• [THE TASK] In one to three sentences, explain how the call to .spreadsheets() leads to the 'Exceeded soft private memory limit' error on GAE, according to the forum post about the Google Sheets service.

• [TEXT SECTION]
....................

I'm writing a simple service to take data from a couple of sources, munge it together, and use the Google API client to send it to a Google Sheet. Easy peasy works good, the data is not that big.
The issue is that calling .spreadsheets() after building the api service (i.e. build('sheets', 'v4', http=auth).spreadsheets()
) causes a memory jump of roughly 30 megabytes (I did some profiling to separate out where the memory was being allocated). When deployed to GAE, these spikes stick around for long stretches of time (hours at a time sometimes), creeping upwards and after several requests trigger GAE's 'Exceeded soft private memory limit' error.
I am using memcache for the discovery document and urlfetch for grabbing data, but those are the only other services I am using.
I have tried manual garbage collection, changing threadsafe in app.yaml, even things like changing the point at which .spreadsheets() is called, and can't shake this problem. It's also possible that I am simply misunderstanding something about GAE's architecture, but I know the spike is caused by the call to .spreadsheets() and I am not storing anything in local caches.

....................

• [MATERIAL PROVIDED]
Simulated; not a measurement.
{"material": "amorphous Nb₆₇Ta₁₄Ga₁₀Ti₉ oxide", "family": "optical oxide films and glasses", "design": {"base": "Nb", "second": "Ti", "second_percent": 9, "third": "Ga", "third_percent": 10, "fourth": "Ta", "fourth_percent": 14}, "nominal_atomic_percent": {"Ga": 2.98, "Nb": 19.97, "O": 70.19, "Ta": 4.17, "Ti": 2.68}, "method": "One cell of this glass, which learned potentials quenched from the melt and DFT then relaxed. One cell's values scatter about the glass's. Springs kept the hot anions from pairing. So fast a quench leaves more disorder than a real glass has, and the composition may really crystallise or unmix. VASP then calculated the cells in r²SCAN+rVV10 at one k-point, without spin. A cell counts as relaxed if no force is over 0.15 eV/Å. A learned potential proposes how the ions follow a strain or a field, and directions in which it slides are pinned. That can leave one cell's modulus a fifth too high. The moduli are Voigt's averages, an upper bound. Neighbours are counted within 1.32 times the cation's usual distance to its three nearest anions, and their means are over the cations. The mean bond length averages each kind of bond's median. The formation energy is from the elements' crystals and molecules, whose runs had their own cutoff and k-meshes, with no correction. The electrons' responses are plain r²SCAN's. The spectrum is of independent electrons on a finer mesh, with the empty bands raised by HSE06's shift. Tauc's line is fitted where α is 30,000 to 200,000 per cm, and no gap is given where it ends well below the cells' lowest transitions. The index is at 633 nm, from ε∞ in a finite field, with that spectrum's dispersion.", "check_against_measurements": {"summary": "Against measurements on dense films and bulk glasses of oxides and oxynitrides, this method's mean error, and its root-mean-square error in a change, were: density 1% low and 5% (45 cases); Young's modulus 18% low and 21% (29 cases); index 1% high and 3% (34 cases); dielectric constant κ 3% low and 37% (76 cases); Tauc gap 13% low and 23% (31 cases, and 1 with no value). Over amorphous materials of all sorts, they were 1% high and 2% for 50 bond lengths, and 1% high and 13% for 53 coordination numbers. No formation energy or thermal conductivity was compared.", "properties": {"density": {"bar": "met", "least_change_taken_as_resolved": "12%"}, "Young's modulus": {"bar": "missed, with an error in a change of 21% (23% among films), against a bar of 11% and 64% for predicting no change", "least_change_taken_as_resolved": "26%"}, "refractive index": {"bar": "missed, with an error in a change of 4.1% among films, against a bar of 3.5% and 19% for predicting no change", "least_change_taken_as_resolved": "7%"}, "dielectric constant κ": {"bar": "missed, with an error in a change of 37% (45% among films), against a bar of 15% and 90% for predicting no change", "least_change_taken_as_resolved": "57%"}, "Tauc gap": {"bar": "missed, with an error in a change of 23%, against a bar of 9% and 39% for predicting no change", "least_change_taken_as_resolved": "26%"}, "mean bond length": {"bar": "missed, with an error in a change of 2.7% among films, against a bar of 2% and 22% for predicting no change", "least_change_taken_as_resolved": "4%"}, "mean coordination number": {"bar": "missed, with an error in a change of 13% (15% among films), against a bar of 10% and 69% for predicting no change", "least_change_taken_as_resolved": "17%"}}}, "atoms_in_the_cell": {"Ga": 3, "Nb": 19, "O": 68, "Ta": 4, "Ti": 3}, "density_g_per_cm3": 4.726, "youngs_modulus_gpa": 51.25, "mean_coordination": 5.448, "mean_bond_length_angstrom": 1.944, "formation_energy_ev_per_atom": -2.822, "static_dielectric_constant": 19.132, "refractive_index": 2.121, "tauc_gap_ev": 4.327, "bulk_modulus_gpa": 32.132, "shear_modulus_gpa": 20.763, "electronic_dielectric_constant": 4.279, "hse06_gap_between_levels_at_gamma_ev": 4.171, "failures": [], "structure_from_the_learned_potential": {"cubic_cell_side_angstrom": 11.292, "positions_angstrom": {"Ga": [[2.209, 5.917, 2.528], [10.036, 1.555, 2.749], [1.674, 4.389, 0.035]], "Nb": [[9.119, 7.141, 6.283], [10.649, 10.495, 5.303], [1.045, 0.144, 0.957], [8.446, 0.041, 9.84], [9.577, 3.357, 11.011], [2.043, 7.839, 11.185], [7.645, 4.09, 2.183], [6.773, 0.81, 3.503], [6.133, 10.55, 0.797], [5.389, 6.346, 4.129], [4.078, 1.45, 5.481], [7.563, 10.417, 6.905], [10.751, 4.748, 4.145], [10.69, 9.437, 8.518], [3.501, 0.749, 10.106], [8.1, 7.821, 0.199], [2.245, 8.408, 5.432], [1.548, 2.091, 4.074], [5.774, 6.064, 7.265]], "O": [[1.954, 3.392, 7.65], [2.882, 8.85, 7.105], [1.011, 6.155, 10.87], [0.096, 3.399, 11.285], [6.75, 6.87, 10.603], [9.043, 11.259, 6.158], [5.457, 4.611, 8.422], [4.409, 2.262, 9.711], [8.54, 1.22, 3.698], [5.936, 1.637, 4.963], [5.028, 7.438, 8.524], [0.591, 8.274, 9.571], [0.389, 5.925, 3.182], [11.178, 2.983, 3.258], [6.446, 5.484, 2.777], [10.378, 8.558, 6.373], [8.745, 9.852, 8.456], [8.044, 9.632, 11.042], [8.534, 7.294, 4.583], [9.788, 4.811, 9.706], [7.48, 10.353, 2.301], [2.025, 7.548, 1.716], [4.175, 10.917, 5.143], [10.297, 5.55, 5.825], [5.681, 8.686, 0.85], [5.172, 7.485, 5.893], [9.203, 1.844, 9.993], [2.009, 1.204, 5.586], [6.833, 10.406, 4.803], [3.392, 2.546, 4.034], [1.684, 6.638, 5.556], [7.096, 0.583, 11.127], [1.824, 0.915, 2.464], [5.743, 5.127, 5.503], [1.093, 3.918, 5.14], [3.286, 8.801, 10.011], [4.298, 11.143, 0.158], [1.446, 9.702, 0.555], [7.6, 6.171, 7.25], [9.162, 2.721, 1.511], [3.72, 6.781, 11.236], [3.448, 11.1, 8.516], [9.728, 7.466, 8.42], [8.993, 4.539, 3.473], [2.847, 4.281, 9.959], [11.14, 0.72, 4.27], [10.408, 10.686, 9.922], [6.64, 2.599, 2.485], [8.226, 7.781, 2.039], [3.694, 5.957, 3.626], [7.303, 0.431, 8.401], [9.536, 9.691, 4.033], [7.76, 8.64, 6.57], [0.621, 5.761, 8.105], [4.248, 2.3, 7.099], [5.641, 9.626, 9.754], [0.985, 9.558, 4.751], [1.755, 1.131, 10.765], [5.548, 9.931, 6.98], [8.051, 4.56, 0.42], [0.133, 10.57, 7.269], [9.759, 7.186, 11.076], [10.587, 0.395, 1.402], [2.278, 4.341, 1.701], [3.622, 8.633, 4.243], [6.123, 8.207, 3.739], [5.403, 0.237, 2.284], [3.436, 5.327, 7.169]], "Ta": [[10.778, 6.391, 9.538], [4.353, 9.357, 8.398], [1.628, 5.011, 6.732], [3.738, 3.696, 8.454]], "Ti": [[7.942, 8.906, 3.471], [5.215, 9.297, 5.102], [5.103, 7.76, 10.609]]}}, "structure_relaxed_by_dft": {"cubic_cell_side_angstrom": 11.136, "positions_angstrom": {"Ga": [[2.025, 5.759, 2.64], [9.693, 1.532, 2.651], [1.633, 4.188, 0.123]], "Nb": [[9.132, 7.048, 6.291], [10.701, 10.517, 5.198], [0.543, 0.029, 0.411], [8.402, 0.071, 9.844], [9.343, 3.417, 10.894], [2.071, 7.685, 11.133], [7.364, 4.16, 2.206], [6.534, 0.941, 3.474], [6.059, 10.278, 0.831], [5.13, 6.373, 4.079], [3.704, 1.245, 5.348], [7.601, 10.371, 6.837], [10.458, 4.725, 4.035], [10.738, 9.287, 8.311], [3.491, 0.766, 10.005], [8.061, 7.606, 0.248], [2.393, 8.402, 5.273], [1.451, 2.13, 3.545], [5.778, 5.917, 7.157]], "O": [[1.702, 3.414, 7.427], [2.888, 8.657, 7.052], [1.044, 5.996, 10.826], [11.118, 3.31, 0.108], [6.749, 6.716, 10.362], [9.091, 0.086, 6.132], [5.327, 4.451, 8.216], [4.368, 2.254, 9.483], [8.288, 1.356, 3.778], [5.655, 1.474, 4.997], [4.987, 7.249, 8.455], [0.698, 8.19, 9.503], [0.137, 5.93, 3.002], [10.818, 3.072, 3.036], [6.162, 5.557, 2.647], [10.459, 8.503, 6.39], [8.911, 9.885, 8.393], [8.038, 9.428, 10.915], [8.67, 7.184, 4.58], [9.656, 4.781, 9.521], [7.487, 10.254, 2.29], [2.072, 7.411, 1.823], [3.905, 10.458, 5.105], [10.386, 5.445, 5.87], [5.737, 8.398, 0.928], [5.196, 7.436, 5.922], [9.054, 1.877, 9.859], [1.799, 1.145, 5.223], [6.867, 10.297, 4.826], [3.364, 2.337, 3.801], [1.667, 6.719, 5.323], [7.028, 0.548, 11.08], [1.451, 1.112, 2.019], [5.704, 5.117, 5.375], [1.082, 3.985, 4.8], [3.322, 8.615, 9.982], [4.32, 11.029, 0.232], [1.367, 9.558, 0.559], [7.618, 6.033, 7.163], [8.744, 2.69, 1.444], [3.706, 6.544, 0.026], [3.453, 10.878, 8.463], [9.652, 7.443, 8.376], [8.607, 4.468, 3.59], [2.682, 4.122, 9.795], [10.907, 0.842, 4.018], [10.539, 10.649, 9.987], [6.303, 2.635, 2.458], [8.238, 7.647, 2.085], [3.53, 5.609, 3.678], [7.226, 0.393, 8.397], [9.558, 9.614, 4.069], [7.826, 8.574, 6.598], [0.724, 5.871, 7.994], [3.901, 2.177, 6.931], [5.633, 9.421, 9.731], [1.15, 9.568, 4.577], [1.709, 1.159, 10.465], [5.575, 9.837, 6.959], [8.032, 4.813, 0.553], [0.359, 10.521, 7.175], [9.774, 7.116, 11.012], [10.105, 0.297, 1.344], [2.067, 4.093, 1.873], [3.835, 8.16, 4.075], [6.236, 8.107, 3.764], [5.266, 11.071, 2.433], [3.317, 5.244, 6.946]], "Ta": [[10.728, 6.314, 9.452], [4.368, 9.159, 8.305], [1.47, 5.016, 6.479], [3.53, 3.627, 8.213]], "Ti": [[7.96, 8.856, 3.433], [5.314, 9.191, 5.081], [5.083, 7.525, 10.505]]}}, "run_times": ["melt and quench on the learned potential PET-MAD-S 1.6 (with VASP's single points, to correct its pressure), 6 runs (97 to 104 atoms): 7,212 to 10,035 s each on 4 vCPUs (AMD EPYC).", "r²SCAN+rVV10 relaxation in VASP, 6 runs (97 to 104 atoms): 1,826 to 6,166 s each on 16 vCPUs (AMD EPYC).", "r²SCAN response to a field in VASP, 4 runs (97 to 101 atoms): 1,772 to 3,646 s each on 16 vCPUs (AMD EPYC, Intel Xeon).", "r²SCAN response to a field in VASP (again, by damped steps, as the Born charges had missed their sum rule), 3 runs (97 atoms): 3,433 to 6,212 s each on 16 vCPUs (AMD EPYC, Intel Xeon).", "r²SCAN+rVV10 force constants in VASP, 4 runs (97 to 101 atoms): 1,292 to 2,067 s each on 16 vCPUs (AMD EPYC, Intel Xeon).", "r²SCAN+rVV10 elastic constants in VASP, 5 runs (97 to 104 atoms): 2,087 to 3,314 s each on 16 vCPUs (AMD EPYC, Intel Xeon).", "HSE06 levels in VASP, 4 runs (97 to 101 atoms): 262 to 515 s each on 16 vCPUs (AMD EPYC, Intel Xeon).", "r²SCAN optical spectrum in VASP, 4 runs (97 to 101 atoms): 1,072 to 1,886 s each on 16 vCPUs (AMD EPYC).", "r²SCAN+rVV10 elastic constants in VASP, with no result: 2,626 s on 16 vCPUs (AMD EPYC)."]}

....................

• [SOLUTION TO THIS PROBLEM] Calling .spreadsheets() after building the API service causes a memory jump of roughly 30 megabytes. When the service is deployed to GAE, these spikes stick around for long stretches, sometimes hours at a time, and creep upwards. After several requests, they trigger the error.